Page MenuHomePhabricator

openstack galera no recent writes 2025-03-04, suspected network hardware problem
Closed, ResolvedPublic

Description

We got this alert today:

image.png (444×523 px, 62 KB)

Checking with:

aborrero@cloudcontrol1005:~ $ sudo mysql -u root
MariaDB [(none)]> SHOW STATUS LIKE "wsrep_last_committed";
+----------------------+------------+
| Variable_name        | Value      |
+----------------------+------------+
| wsrep_last_committed | 1070411385 |
+----------------------+------------+
1 row in set (0.001 sec)

Seems only cloudcontrol1005 is a bit behind:

cloudcontrol1005 | wsrep_last_committed | 1070411385 |
cloudcontrol1006 | wsrep_last_committed | 1070411666 |
cloudcontrol1007 | wsrep_last_committed | 1070411666 |

Event Timeline

Mentioned in SAL (#wikimedia-cloud) [2025-03-04T08:52:04Z] <arturo> T387828 depooled galera on cloudcontrol1005

Host rebooted by aborrero@cumin1002 with reason: galera problem

aborrero changed the task status from Open to In Progress.Mar 4 2025, 8:59 AM
aborrero triaged this task as High priority.
aborrero moved this task from Backlog to Doing on the User-aborrero board.

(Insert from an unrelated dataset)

"motion": "stretches Te–O"}, {"frequency_cm-1": 682, "symmetry": "Ag", "relative_intensity": null, "raman_active": true, "kinetic_energy": "O 91%", "motion": "stretches Te–O"}, {"frequency_cm-1": 682, "symmetry": "Au (∥ b)", "relative_intensity": 0, "raman_active": false, "kinetic_energy": "O 90%", "motion": "stretches Te–O"}, {"frequency_cm-1": 682, "symmetry": "Bu (⊥ b)", "relative_intensity": 49, "raman_active": false, "kinetic_energy": "O 91%", "motion": "stretches Te–O"}, {"frequency_cm-1": 688, "symmetry": "Bg", "relative_intensity": null, "raman_active": true, "kinetic_energy": "O 91%", "motion": "stretches Te–O"}, {"frequency_cm-1": 689, "symmetry": "Au (∥ b)", "relative_intensity": 0, "raman_active": false, "kinetic_energy": "O 92%", "motion": "stretches Te–O"}, {"frequency_cm-1": 690, "symmetry": "Ag", "relative_intensity": null, "raman_active": true, "kinetic_energy": "O 91%", "motion": "stretches Te–O"}, {"frequency_cm-1": 690, "symmetry": "Bu (⊥ b)", "relative_intensity": 5, "raman_active": false, "kinetic_energy": "O 91%", "motion": "stretches Te–O"}, {"frequency_cm-1": 756, "symmetry": "Ag", "relative_intensity": null, "raman_active": true, "kinetic_energy": "O 91%", "motion": "stretches Te–O"}, {"frequency_cm-1": 756, "symmetry": "Bg", "relative_intensity": null, "raman_active": true, "kinetic_energy": "O 91%", "motion": "stretches Te–O"}, {"frequency_cm-1": 757, "symmetry": "Bu (⊥ b)", "relative_intensity": 16, "raman_active": false, "kinetic_energy": "O 88%", "motion": "stretches Te–O"}, {"frequency_cm-1": 764, "symmetry": "Au (∥ b)", "relative_intensity": 0, "raman_active": false, "kinetic_energy": "O 92%", "motion": "stretches Te–O"}, {"frequency_cm-1": 767, "symmetry": "Bg", "relative_intensity": null, "raman_active": true, "kinetic_energy": "O 91%", "motion": "stretches Te–O"}, {"frequency_cm-1": 769, "symmetry": "Au (∥ b)", "relative_intensity": 0, "raman_active": false, "kinetic_energy": "O 93%", "motion": "stretches Te–O"}, {"frequency_cm-1": 769, "symmetry": "Bu (⊥ b)", "relative_intensity": 17, "raman_active": false, "kinetic_energy": "O 93%", "motion": "stretches Te–O"}, {"frequency_cm-1": 771, "symmetry": "Ag", "relative_intensity": null, "raman_active": true, "kinetic_energy": "O 94%", "motion": "stretches Te–O"}, {"frequency_cm-1": 771, "symmetry": "Bg", "relative_intensity": null, "raman_active": true, "kinetic_energy": "O 94%", "motion": "stretches Te–O"}, {"frequency_cm-1": 788, "symmetry": "Bu (⊥ b)", "relative_intensity": 21, "raman_active": false, "kinetic_energy": "O 94%", "motion": "stretches Te–O"}, {"frequency_cm-1": 789, "symmetry": "Au (∥ b)", "relative_intensity": 0, "raman_active": false, "kinetic_energy": "O 93%", "motion": "stretches Te–O"}, {"frequency_cm-1": 795, "symmetry": "Ag", "relative_intensity": null, "raman_active": true, "kinetic_energy": "O 95%", "motion": "stretches Te–O"}, {"frequency_cm-1": 796, "symmetry": "Bg", "relative_intensity": null, "raman_active": true, "kinetic_energy": "O 94%", "motion": "stretches Te–O"}, {"frequency_cm-1": 815, "symmetry": "Au (∥ b)", "relative_intensity": 3, "raman_active": false, "kinetic_energy": "O 93%", "motion": "stretches Te–O"}, {"frequency_cm-1": 817, "symmetry": "Bu (⊥ b)", "relative_intensity": 3, "raman_active": false, "kinetic_energy": "O 94%", "motion": "stretches Te–O"}, {"frequency_cm-1": 818, "symmetry": "Ag", "relative_intensity": null, "raman_active": true, "kinetic_energy": "O 95%", "motion": "stretches Te–O"}, {"frequency_cm-1": 823, "symmetry": "Bg", "relative_intensity": null, "raman_active": true, "kinetic_energy": "O 92%", "motion": "stretches Te–O"}]}, "structure": {"cell": {"a": 5.26, "b": 24.391, "c": 7.402, "beta": 116.52}, "sites": [["Sc", "4e", 0.1213, 0.16, 0.129], ["Sc", "4e", 0.1653, 0.0291, 0.3644], ["Te", "4e", 0.2213, 0.6164, 0.0203], ["Te", "4e", 0.445, 0.5643, 0.6025], ["Te", "4e", 0.5088, 0.2235, 0.8394], ["O", "4e", 0.0405, 0.5468, 0.9462], ["O", "4e", 0.0578, 0.6191, 0.1988], ["O", "4e", 0.1424, 0.7257, 0.4305], ["O", "4e", 0.1858, 0.6159, 0.6119], ["O", "4e", 0.1892, 0.5166, 0.4082], ["O", "4e", 0.3054, 0.184, 0.9485], ["O", "4e", 0.4163, 0.0908, 0.2914], ["O", "4e", 0.4207, 0.2034, 0.3704], ["O", "4e", 0.4651, 0.5278, 0.8363]], "relaxed_in": "r²SCAN", "starting_structure": "a measured one from the Crystallography Open Database"}, "ground_state": {"method": "r²SCAN", "program": "dft", "energy_above_hull_meV_per_atom": 7, "magnetic_order": "none"}, "notes_on_the_results": {"notes": ["The Born charges, as means over directions and each element's atoms, are 4.24 for Sc, 3.59 for Te and −2.14 for O. A line's dipole needn't follow from the mean Born charges, since their principal values run from 2.34 to 4.73 for Te and from −4.08 to −0.97 for O.", "The lowest vibration at Γ, at 13 cm⁻¹, is too near zero to tell whether the crystal would distort.", "The remaining notes are on the crystal's structure and ground state.", "The crystal lies 7 meV per atom above another structure of this formula, one built by analogy with a form of In₂Te₃O₉, in space group Pnma."]}, "run_times": {"this_property": ["r²SCAN DFPT Γ-point phonons, permittivity and Born charges with their ground state (56 atoms, 15 k-points, further k-points of its own for the field's response): 6.8 min on 16 vCPUs (Intel Xeon 6975P-C)."]}}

server wont shutdown for reboot, so we are force-rebooting it

when force-rebooted, the server did not have the correct network configuration

the switch port the server is connected to is somehow down:

image.png (167×743 px, 16 KB)

Not sure if there is a problem in the switch port, the cable or similar.

aborrero renamed this task from openstack galera no recent writes 2025-03-04 to openstack galera no recent writes 2025-03-04, suspected network hardware problem.Mar 4 2025, 9:48 AM
aborrero added subscribers: VRiley-WMF, Jclark-ctr.

Hey @VRiley-WMF and/or @Jclark-ctr, Could you please check on-site if there is a loose cable in either the switch port or in the server NIC for cloudcontrol1005?

Server: https://netbox.wikimedia.org/dcim/devices/2613/
Switch port: https://netbox.wikimedia.org/dcim/interfaces/30016/

thanks!

aborrero changed the task status from In Progress to Open.Mar 4 2025, 11:20 AM

Change #1124421 had a related patch set uploaded (by Arturo Borrero Gonzalez; author: Arturo Borrero Gonzalez):

[cloud/wmcs-cookbooks@main] inventory: place cloudcontrol1005 last on the inventory

https://gerrit.wikimedia.org/r/1124421

Change #1124421 merged by Arturo Borrero Gonzalez:

[cloud/wmcs-cookbooks@main] inventory: place cloudcontrol1005 last on the inventory

https://gerrit.wikimedia.org/r/1124421

Looks like the SFP failed. Swapped it out and it looks like it's communicating again. Please check?

Confirmed that this unit came back online